■ **WORK ITEM**:
Please return the lines below verbatim, beginning at the one that has "DFT results" and stopping after the one that has "E_form 1.47 eV", and add no other lines.

■ **DATA TO USE**:
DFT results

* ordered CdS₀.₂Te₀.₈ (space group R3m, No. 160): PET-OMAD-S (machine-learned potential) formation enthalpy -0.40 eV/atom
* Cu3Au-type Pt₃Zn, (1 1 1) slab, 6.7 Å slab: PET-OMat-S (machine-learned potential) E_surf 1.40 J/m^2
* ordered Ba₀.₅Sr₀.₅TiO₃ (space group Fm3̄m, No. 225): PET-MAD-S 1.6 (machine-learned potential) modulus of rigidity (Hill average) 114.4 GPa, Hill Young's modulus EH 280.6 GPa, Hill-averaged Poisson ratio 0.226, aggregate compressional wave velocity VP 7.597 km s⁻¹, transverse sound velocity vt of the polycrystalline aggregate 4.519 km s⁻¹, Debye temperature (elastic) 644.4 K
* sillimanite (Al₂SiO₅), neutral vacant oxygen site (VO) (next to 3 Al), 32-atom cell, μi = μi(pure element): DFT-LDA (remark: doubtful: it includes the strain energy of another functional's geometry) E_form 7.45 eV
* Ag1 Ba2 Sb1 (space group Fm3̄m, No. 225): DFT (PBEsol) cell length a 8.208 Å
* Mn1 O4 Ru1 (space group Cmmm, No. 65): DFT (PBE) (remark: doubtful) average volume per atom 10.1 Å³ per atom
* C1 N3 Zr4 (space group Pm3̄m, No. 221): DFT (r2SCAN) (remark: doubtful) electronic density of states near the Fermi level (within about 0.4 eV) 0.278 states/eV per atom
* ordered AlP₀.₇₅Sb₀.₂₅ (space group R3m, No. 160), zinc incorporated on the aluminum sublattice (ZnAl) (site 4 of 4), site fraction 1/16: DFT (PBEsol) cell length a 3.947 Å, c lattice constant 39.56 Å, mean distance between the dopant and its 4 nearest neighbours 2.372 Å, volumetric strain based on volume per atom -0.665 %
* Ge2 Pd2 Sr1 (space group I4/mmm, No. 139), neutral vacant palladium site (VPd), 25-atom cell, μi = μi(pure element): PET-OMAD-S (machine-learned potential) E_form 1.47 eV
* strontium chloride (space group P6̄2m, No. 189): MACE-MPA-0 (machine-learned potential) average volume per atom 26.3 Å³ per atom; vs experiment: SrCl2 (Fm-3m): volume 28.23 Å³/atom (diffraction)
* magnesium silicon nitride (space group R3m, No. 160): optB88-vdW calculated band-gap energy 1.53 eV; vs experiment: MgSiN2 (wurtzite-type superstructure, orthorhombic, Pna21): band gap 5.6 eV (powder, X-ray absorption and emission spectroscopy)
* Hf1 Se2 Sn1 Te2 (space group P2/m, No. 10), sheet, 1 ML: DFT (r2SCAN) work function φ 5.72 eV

==

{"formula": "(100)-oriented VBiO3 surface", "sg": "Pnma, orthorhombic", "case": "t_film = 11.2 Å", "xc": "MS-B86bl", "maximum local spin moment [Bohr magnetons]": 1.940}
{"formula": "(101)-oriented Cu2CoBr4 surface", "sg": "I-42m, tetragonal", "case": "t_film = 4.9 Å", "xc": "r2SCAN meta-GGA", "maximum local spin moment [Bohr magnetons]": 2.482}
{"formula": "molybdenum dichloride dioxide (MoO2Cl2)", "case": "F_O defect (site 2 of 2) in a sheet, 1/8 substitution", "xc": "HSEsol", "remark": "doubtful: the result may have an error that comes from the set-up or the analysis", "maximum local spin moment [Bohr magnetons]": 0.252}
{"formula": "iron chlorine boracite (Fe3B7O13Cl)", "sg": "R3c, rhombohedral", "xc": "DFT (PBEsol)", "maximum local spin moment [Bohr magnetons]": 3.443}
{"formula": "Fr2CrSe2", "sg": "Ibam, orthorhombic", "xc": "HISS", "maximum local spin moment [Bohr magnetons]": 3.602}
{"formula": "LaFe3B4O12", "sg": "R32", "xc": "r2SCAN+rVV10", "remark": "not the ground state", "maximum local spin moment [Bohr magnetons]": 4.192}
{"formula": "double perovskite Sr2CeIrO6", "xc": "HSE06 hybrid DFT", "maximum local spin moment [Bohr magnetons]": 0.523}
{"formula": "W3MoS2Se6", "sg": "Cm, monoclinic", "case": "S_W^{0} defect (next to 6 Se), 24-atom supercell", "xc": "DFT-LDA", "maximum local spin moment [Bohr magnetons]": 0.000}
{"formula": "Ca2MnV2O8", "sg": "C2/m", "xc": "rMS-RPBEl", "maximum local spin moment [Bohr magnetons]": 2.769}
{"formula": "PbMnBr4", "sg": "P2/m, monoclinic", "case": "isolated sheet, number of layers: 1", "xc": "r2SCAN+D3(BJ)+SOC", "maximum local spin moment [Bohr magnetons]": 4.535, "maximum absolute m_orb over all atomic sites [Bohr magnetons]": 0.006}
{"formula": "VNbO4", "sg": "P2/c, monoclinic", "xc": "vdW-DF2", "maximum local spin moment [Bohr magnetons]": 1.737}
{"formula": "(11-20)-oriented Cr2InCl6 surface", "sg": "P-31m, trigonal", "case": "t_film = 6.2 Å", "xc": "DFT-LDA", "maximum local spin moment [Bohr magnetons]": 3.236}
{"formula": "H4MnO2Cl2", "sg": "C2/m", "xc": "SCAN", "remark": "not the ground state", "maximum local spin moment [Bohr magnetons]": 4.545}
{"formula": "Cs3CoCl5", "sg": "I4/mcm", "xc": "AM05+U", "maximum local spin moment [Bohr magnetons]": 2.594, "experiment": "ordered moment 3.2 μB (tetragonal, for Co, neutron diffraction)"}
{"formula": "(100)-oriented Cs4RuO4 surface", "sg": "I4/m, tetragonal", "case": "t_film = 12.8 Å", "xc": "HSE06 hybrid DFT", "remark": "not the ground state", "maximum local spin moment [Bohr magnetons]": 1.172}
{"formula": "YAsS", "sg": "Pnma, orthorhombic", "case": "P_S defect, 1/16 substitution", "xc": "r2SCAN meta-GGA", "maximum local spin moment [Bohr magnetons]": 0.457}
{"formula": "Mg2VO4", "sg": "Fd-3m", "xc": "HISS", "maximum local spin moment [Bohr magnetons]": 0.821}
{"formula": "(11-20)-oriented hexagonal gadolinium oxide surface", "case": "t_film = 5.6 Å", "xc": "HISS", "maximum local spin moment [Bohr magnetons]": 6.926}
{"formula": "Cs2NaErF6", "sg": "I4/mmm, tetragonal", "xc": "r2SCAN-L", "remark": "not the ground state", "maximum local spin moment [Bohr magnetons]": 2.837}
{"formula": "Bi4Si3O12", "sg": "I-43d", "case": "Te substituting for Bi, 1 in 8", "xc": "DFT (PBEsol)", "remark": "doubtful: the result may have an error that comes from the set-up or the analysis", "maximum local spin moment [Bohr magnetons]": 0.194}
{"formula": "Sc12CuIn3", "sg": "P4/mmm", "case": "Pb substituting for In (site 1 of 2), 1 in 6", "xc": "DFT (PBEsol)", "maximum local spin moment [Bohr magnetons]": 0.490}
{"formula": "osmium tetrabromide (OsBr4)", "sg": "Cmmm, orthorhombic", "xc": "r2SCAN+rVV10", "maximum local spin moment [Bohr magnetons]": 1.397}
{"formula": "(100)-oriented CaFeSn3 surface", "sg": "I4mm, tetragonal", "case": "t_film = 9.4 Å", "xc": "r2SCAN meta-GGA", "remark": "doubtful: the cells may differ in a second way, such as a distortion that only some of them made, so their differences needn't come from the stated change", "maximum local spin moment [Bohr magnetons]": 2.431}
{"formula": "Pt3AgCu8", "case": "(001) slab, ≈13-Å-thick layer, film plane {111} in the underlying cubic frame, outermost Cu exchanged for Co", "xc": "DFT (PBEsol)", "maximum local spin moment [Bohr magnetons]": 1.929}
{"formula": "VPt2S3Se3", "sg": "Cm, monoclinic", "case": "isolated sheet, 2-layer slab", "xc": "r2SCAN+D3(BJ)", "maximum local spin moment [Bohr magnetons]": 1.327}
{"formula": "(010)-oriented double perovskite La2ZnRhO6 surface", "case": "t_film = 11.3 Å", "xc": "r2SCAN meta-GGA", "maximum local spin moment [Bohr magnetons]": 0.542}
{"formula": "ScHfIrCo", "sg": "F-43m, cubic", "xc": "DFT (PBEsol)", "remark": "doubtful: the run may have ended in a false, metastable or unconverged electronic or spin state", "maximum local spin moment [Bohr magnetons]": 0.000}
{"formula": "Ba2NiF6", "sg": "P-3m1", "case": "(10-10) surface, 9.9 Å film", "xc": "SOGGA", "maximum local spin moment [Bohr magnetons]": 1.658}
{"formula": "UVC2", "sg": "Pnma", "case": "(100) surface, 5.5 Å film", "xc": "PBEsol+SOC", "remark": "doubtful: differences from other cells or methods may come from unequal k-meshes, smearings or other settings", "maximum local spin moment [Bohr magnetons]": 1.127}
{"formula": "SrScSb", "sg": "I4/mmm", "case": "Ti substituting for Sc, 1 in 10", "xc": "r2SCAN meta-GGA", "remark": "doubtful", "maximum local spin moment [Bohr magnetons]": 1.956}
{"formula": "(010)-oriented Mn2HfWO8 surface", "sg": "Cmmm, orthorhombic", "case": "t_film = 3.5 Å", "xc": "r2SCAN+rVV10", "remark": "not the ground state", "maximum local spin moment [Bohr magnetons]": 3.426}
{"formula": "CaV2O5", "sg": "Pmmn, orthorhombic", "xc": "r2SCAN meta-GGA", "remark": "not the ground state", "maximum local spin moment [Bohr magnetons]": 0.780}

■ **RESULT BELOW**:
DFT results

* ordered CdS₀.₂Te₀.₈ (space group R3m, No. 160): PET-OMAD-S (machine-learned potential) formation enthalpy -0.40 eV/atom
* Cu3Au-type Pt₃Zn, (1 1 1) slab, 6.7 Å slab: PET-OMat-S (machine-learned potential) E_surf 1.40 J/m^2
* ordered Ba₀.₅Sr₀.₅TiO₃ (space group Fm3̄m, No. 225): PET-MAD-S 1.6 (machine-learned potential) modulus of rigidity (Hill average) 114.4 GPa, Hill Young's modulus EH 280.6 GPa, Hill-averaged Poisson ratio 0.226, aggregate compressional wave velocity VP 7.597 km s⁻¹, transverse sound velocity vt of the polycrystalline aggregate 4.519 km s⁻¹, Debye temperature (elastic) 644.4 K
* sillimanite (Al₂SiO₅), neutral vacant oxygen site (VO) (next to 3 Al), 32-atom cell, μi = μi(pure element): DFT-LDA (remark: doubtful: it includes the strain energy of another functional's geometry) E_form 7.45 eV
* Ag1 Ba2 Sb1 (space group Fm3̄m, No. 225): DFT (PBEsol) cell length a 8.208 Å
* Mn1 O4 Ru1 (space group Cmmm, No. 65): DFT (PBE) (remark: doubtful) average volume per atom 10.1 Å³ per atom
* C1 N3 Zr4 (space group Pm3̄m, No. 221): DFT (r2SCAN) (remark: doubtful) electronic density of states near the Fermi level (within about 0.4 eV) 0.278 states/eV per atom
* ordered AlP₀.₇₅Sb₀.₂₅ (space group R3m, No. 160), zinc incorporated on the aluminum sublattice (ZnAl) (site 4 of 4), site fraction 1/16: DFT (PBEsol) cell length a 3.947 Å, c lattice constant 39.56 Å, mean distance between the dopant and its 4 nearest neighbours 2.372 Å, volumetric strain based on volume per atom -0.665 %
* Ge2 Pd2 Sr1 (space group I4/mmm, No. 139), neutral vacant palladium site (VPd), 25-atom cell, μi = μi(pure element): PET-OMAD-S (machine-learned potential) E_form 1.47 eV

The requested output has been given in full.